Entering, exiting Hosur Road a herculean task

Entering, exiting Hosur Road a herculean task

Bengaluru’s traffic movement is growing indiscriminately, the piles of traffic seem to be an eyesore to many especially to those who spend hours on the road just to reach their destinations within the City.

Hosur Road, one of the main roads connecting not just to Electronic City, but also to Hosur, Chennai and other cities in Tamil Nadu, is extensively used by office-goers, traders and businessmen. 

Despite a road-widening project and an elevated express highway to cater to the huge traffic flow, the road just seems not enough for the ever increasing vehicles.

Sundareshan visits Chennai once every fortnight and during festivals. Every time, he is faced with traffic jams at the entry and exit points of the City.  According to him, the Central Silk Board junction and the traffic just before taking the elevated express highway are the worst parts of the travel.

“The government has spent crores of rupees constructing the elevated express highway, which is no doubt world class. But entering the express highway is a huge task.”

As he puts it, crossing the Silk Board junction takes not less than 30 to 45 minutes.
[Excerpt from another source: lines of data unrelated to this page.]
Computed properties of SrGeV2O8 (P-3)

The starting structure is a calculated one from the Alexandria database (agm004876254).

VASP relaxed the cell in r2SCAN, with PBE PAW potentials (O, V_sv, Ge_d, Sr_sv), a 520 eV cutoff, Gaussian smearing of 0.02 eV. That geometry also served for the hybrid HSE06 (VASP). A copy was also relaxed with PBEsol (VASP) and the machine-learned potential PET-MAD-S 1.6+D3(BJ).

Computing times, on virtual CPUs of a shared AMD EPYC server
Method | k-points | One run
r2SCAN (VASP) | 6×6×4 | not given
r2SCAN (GPAW) | 6×6×4 | 10 min on 6 CPUs
PBEsol (VASP) | 6×6×4 | not given
MVS (VASP) | 6×6×4 | not given
HSEsol (VASP) | 3×3×2 | not given
HSE06 (VASP) | 3×3×2 | not given
HSE06+BSE (VASP) | 5×5×4 | not given
PET-MAD-S 1.6+D3(BJ) | n/a | under 1 s on 1 CPU
One run is the wall time to compute the 12-atom cell from scratch, at fixed geometry with those k-points, plus any analysis of its bands, orbitals and charges, which differs between methods. The time of a method with +BSE in its name includes its semilocal bands and screening, but not the run whose gap it borrows.

Property | Method and value
Band gap (eV) | r2SCAN gives 3.55, HSE06 gives 4.75, PBEsol gives 3.22
Formation energy (eV/atom) | r2SCAN gives −2.583, PBEsol gives −2.432
Volume per atom (Å³) | r2SCAN gives 13.60, PBEsol gives 13.72, PET-MAD-S 1.6+D3(BJ) gives 13.32
Bulk modulus (GPa) | PET-MAD-S 1.6+D3(BJ) gives 35
Harmonic-mean electron mass (m_e) | r2SCAN gives 2.856

In r2SCAN the gap is indirect; the valence edge is mainly O p; the conduction edge is mainly V d. mBJ in the program VASP has no result, as it failed a test of convergence. Excitons were added by the Bethe-Salpeter equation (HSE06+BSE, in VASP), on r2SCAN bands moved rigidly to the gap of HSE06. In tests, such excitons' binding energies lay 10 to 90% above those of published calculations. The ions are held still. In a polar crystal their screening weakens the real binding, at times severalfold if it is well under 1 eV. The equation's k-mesh and limited bands can put its refractive index 5% off, or 10% near the absorption edge. HSE06's gap is often 1 to 3 eV too narrow in a wide-gap crystal, and about 1 eV in a thin film, which puts the excitons too low by as much, and an index up to 15% too high. In HSE06+BSE, the lowest direct exciton's binding energy is 1.87 eV, the lowest bright exciton's energy is 3.53 eV and the mean refractive index at 589 nm is 2.00. The binding energy counts from the smallest direct gap, and that exciton is dark or weak.

At 0 K, PET-MAD-S 1.6+D3(BJ) finds no imaginary vibration in a supercell of 48 atoms.

data_SrGeV2O8
_symmetry_space_group_name_H-M 'P-3'
_symmetry_Int_Tables_number 147
_cell_length_a 5.259
_cell_length_b 5.259
_cell_length_c 6.815
_cell_angle_alpha 90
_cell_angle_beta 90
_cell_angle_gamma 120
loop_
_atom_site_label
_atom_site_fract_x
_atom_site_fract_y
_atom_site_fract_z
O1 0.3333 0.6667 0.0192
O2 0.079 0.3123 0.3317
V1 0.3333 0.6667 0.2613
Ge1 0 0 0.5
Sr1 0 0 0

It takes another 30 minutes to get on to the express highway. “During the festival holidays, especially during the evenings, the traffic is just chaotic and seem like never ending,” he notes. 

Echoing this opinion is Mohan Kumar, who travels from Chennai to Bangalore to meet his family during weekends. After experiencing the madness, he avoids travelling at certain timings, and choses to travel in a way to reach Bengaluru in the wee hours.  

“No amount of road-widening will help the increasing vehicular movement. The government should think of strengthening other modes of transport. The major entry and exit points from the City should have separate roads for vehicles travelling within the City and for vehicles travelling from other states,” he suggests.

However for Mythri Kumar, a software professional, it is an everyday affair to which she has got used to.  

“Earlier, the traffic jam at Central Silk Board was only limited to peak hours in the morning and in the evening.  But in the last five years, there has been no concept of peak hours, as the traffic signal takes not more than 20 minutes.  During holidays, the road gets choked as there are more buses entering and exiting the City, as a result it just become one big traffic mess,” she adds.